A major report finding the window is fast closing – but not closed – to limiting global warming to 1.5°C, was released Sunday by the Intergovernmental Panel on Climate Change.
A key message of the report was the stark difference between 1.5°C of warming, and 2°C or more (the planet has already warmed about 1°C). The difference would be measured largely in human suffering, especially by poor and vulnerable populations. Past 1.5ºC, the report found the planet increasingly besieged by extreme weather events, food shortages, flooding and wildfires.
“Every extra bit of warming matters, especially since warming of 1.5ºC or higher increases the risk associated with long-lasting or irreversible changes, such as the loss of some ecosystems,” said Hans-Otto Pörtner, Co-Chair of IPCC Working Group II.
Holding below warming of 1.5°C would also “give people and ecosystems more room to adapt and remain below relevant risk thresholds,” added Pörtner.
At 2°C or more, sea levels would rise another 10cm (exposing 10 million more people to flooding risk), the Arctic Ocean would be free of summer ice on average once a decade, and coral reefs worldwide would be gone.
“The good news is that some of the kinds of actions that would be needed to limit global warming to 1.5ºC are already underway around the world, but they would need to accelerate,” said Valerie Masson-Delmotte, Co-Chair of Working Group I.

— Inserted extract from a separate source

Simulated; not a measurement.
{"formula": "Ba3Sr(C2O4)4", "space_group": "P1", "property": "Bader charges", "method": {"name": "r²SCAN, with Bader's analysis of the density", "program": "our DFT code", "known_error": "In our tests on over 100 crystals, our DFT code's and VASP's mean charges of an element differed by 0.01 e in the median, and by about 0.3 e at most, in perchlorates, where our DFT code's match a calculation with all the electrons."}, "notes": ["A Bader charge is not an oxidation state: in a salt it's usually smaller, and in an alloy it also counts how the atoms share the space.", "Our own script averages the atoms' charges, and gives any maximum of the density on a bond between two like atoms of a non-metal or metalloid to those atoms.", "The remaining notes are on the crystal's structure and ground state.", "The gap in r²SCAN is typically 20 to 30% too narrow, by our tests."], "structure": {"cell": {"a": 6.223, "b": 6.96, "c": 10.628, "alpha": 108.88, "beta": 91.35, "gamma": 107.7}, "sites": [["Ba", "1a", 0, 0, 0], ["Ba", "1a", 0.1799, 0.4927, 0.6781], ["Ba", "1a", 0.6821, 0.5054, 0.185], ["Sr", "1a", 0.5057, 0.9982, 0.5067], ["C", "1a", 0.2072, 0.2401, 0.3437], ["C", "1a", 0.2861, 0.7612, 0.1603], ["C", "1a", 0.4074, 0.7582, 0.0325], ["C", "1a", 0.464, 0.2365, 0.8362], ["C", "1a", 0.7194, 0.2521, 0.8383], ["C", "1a", 0.7753, 0.7434, 0.6468], ["C", "1a", 0.9134, 0.768, 0.5286], ["C", "1a", 0.9523, 0.2337, 0.3415], ["O", "1a", 0.088, 0.7693, 0.1547], ["O", "1a", 0.107, 0.748, 0.5318], ["O", "1a", 0.2957, 0.2453, 0.2396], ["O", "1a", 0.3029, 0.7788, 0.9377], ["O", "1a", 0.3027, 0.2411, 0.4494], ["O", "1a", 0.359, 0.2018, 0.7244], ["O", "1a", 0.3836, 0.2604, 0.9451], ["O", "1a", 0.3972, 0.7544, 0.2581], ["O", "1a", 0.5788, 0.7562, 0.6386], ["O", "1a", 0.5993, 0.7351, 0.0334], ["O", "1a", 0.7966, 0.224, 0.7282], ["O", "1a", 0.8148, 0.8035, 0.4383], ["O", "1a", 0.8282, 0.2907, 0.9496], ["O", "1a", 0.8533, 0.2123, 0.231], ["O", "1a", 0.8673, 0.2525, 0.4488], ["O", "1a", 0.8698, 0.7125, 0.7407]], "relaxed_in": "r²SCAN", "starting_structure": "a calculated one from the Alexandria database"}, "values": {"mean_charges_e": {"Ba": 1.71, "Sr": 1.72, "C": 1.75, "O": -1.3}, "mean_basin_volumes_Å3": {"Ba": 24.9, "Sr": 17.4, "C": 5.3, "O": 17.2}}, "ground_state": {"method": "r²SCAN", "program": "our DFT code", "energy_above_hull_meV_per_atom": 85, "magnetic_order": "none"}, "run_times": {"this_property": ["Our DFT code, r²SCAN single point with Bader charges (28 atoms, 90 k-points): 34 s on 16 vCPUs (AMD EPYC)."]}}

The report found “rapid and far reaching” transitions would be needed across sectors to make 1.5°C work, requiring carbon dioxide emissions to drop 45% from 2010 levels by 2030, and falling to net zero emissions by around 2050.
Failing to keep below 1.5°C would also increase reliance on negative emission technologies unproven at scale and with “significant risks for sustainable development.”

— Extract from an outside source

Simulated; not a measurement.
{"formula": "Mg4Au3Ga", "space_group": "P4/mmm", "property": "orbital make-up of the electronic states", "method": {"name": "r²SCAN, with Löwdin's projections of the states", "program": "our DFT code", "known_error": "In our tests on 61 crystals, our DFT code and VASP agreed within 0.05 eV on a centre and 1 point on a share nine times in ten, but another choice of orbitals often changes a share by 10 to 60% of itself, and typically moves a centre by 0.1 eV, or by 0.3 for an early metal's d and 0.7 for a metal's p."}, "notes": ["Our DFT code projects the states on free atoms' orbitals, made orthogonal by Löwdin's method, and our own script averages over energy, so counts and shares are approximate.", "A shell's centre is the mean energy of the middle 80% of its filled states, over all its element's atoms, and its marks are the means around their 10% and 90% points. Its count includes its share of the bonds, so a formally empty shell has one too.", "Energies are from the Fermi level, and states are counted down to −12 eV, or −17 for Ga 4s and Ga 4p. A shell may have gaps between its marks, so its centre is a mean and needn't be a level. Weight in a distant band can pull a mark far out, and the centre too.", "Densities of states are of both spins, and are converged to about 5%, except beside narrow peaks and in dips. Those at the Fermi level are averaged over about 0.1 eV, so beside a steep edge they take in its tail.", "These states are calculated without spin–orbit coupling, which would split Au 5d."], "caution": "Some of these results are doubtful; see the notes after them.", "values": {"filled_shells": {"Au 5d": {"electrons_per_atom": 9.8, "centre_eV": -5.13, "lower_mark_eV": -6.1, "upper_mark_eV": -4.0}, "Ga 4s": {"electrons_per_atom": 1.6, "centre_eV": -6.05, "lower_mark_eV": -9.0, "upper_mark_eV": -1.7}, "Ga 4p": {"electrons_per_atom": 2.9, "centre_eV": -3.02, "lower_mark_eV": -7.0, "upper_mark_eV": -0.6}}, "states_at_the_fermi_level_per_eV_per_atom": 0.29, "mean_states_per_eV_per_atom_in_ranges_from_the_fermi_level": {"−1.5 to 0 eV": 0.28, "−0.3 to 0 eV": 0.28, "0 to 0.3 eV": 0.29, "0 to 1.5 eV": 0.28}, "shares_at_the_fermi_level_percent": {"Ga 4p": 18, "Au 5d": 6, "Ga 4s": 4, "the rest": 72}, "states_at_the_fermi_level_per_eV_per_atom_of_its_element": {"Au 5d": 0.051, "Ga 4s": 0.095, "Ga 4p": 0.42}}, "structure": {"cell": {"a": 3.296, "c": 13.082}, "sites": [["Mg", "2g", 0, 0, 0.1232], ["Mg", "2g", 0, 0, 0.3674], ["Au", "1c", 0.5, 0.5, 0], ["Au", "2h", 0.5, 0.5, 0.2484], ["Ga", "1d", 0.5, 0.5, 0.5]], "relaxed_in": "r²SCAN", "starting_structure": "a calculated one from the Alexandria database"}, "ground_state": {"method": "r²SCAN", "program": "our DFT code", "energy_above_hull_meV_per_atom": 24, "magnetic_order": "none"}, "notes_on_the_results": {"notes": ["Within 1.5 eV of the Fermi level the density of states, per eV and atom and averaged over about 0.1 eV, is highest (0.31) at the upper end of that range. Within 1.5 eV of the Fermi level it is lowest (0.26) at the lower end of that range.", "The rest of the states lies in shells that aren't named, such as most elements' outer s, or in no orbital, as between the atoms. At the Fermi level it is so large that the named shells are a poor description. Most metals' empty p shells aren't projected on, so their neighbours' counts and shares take in part of that weight."]}, "run_times": {"this_property": ["Our DFT code, r²SCAN single point with density of states (8 atoms, 363 k-points, 2,000-point k-mesh for the density of states): 10 s on 16 vCPUs (AMD EPYC)."]}}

“The decisions we make today are critical in ensuring a safe and sustainable world for everyone both now and in the future .… The next few years are probably the most important in our history,” said Debra Roberts, Co-Chair of IPCC Working Group II.
The IPCC is regarded as the leading world body for assessing climate change science and risk. The report cited over 6000 scientific references and involved thousands of experts.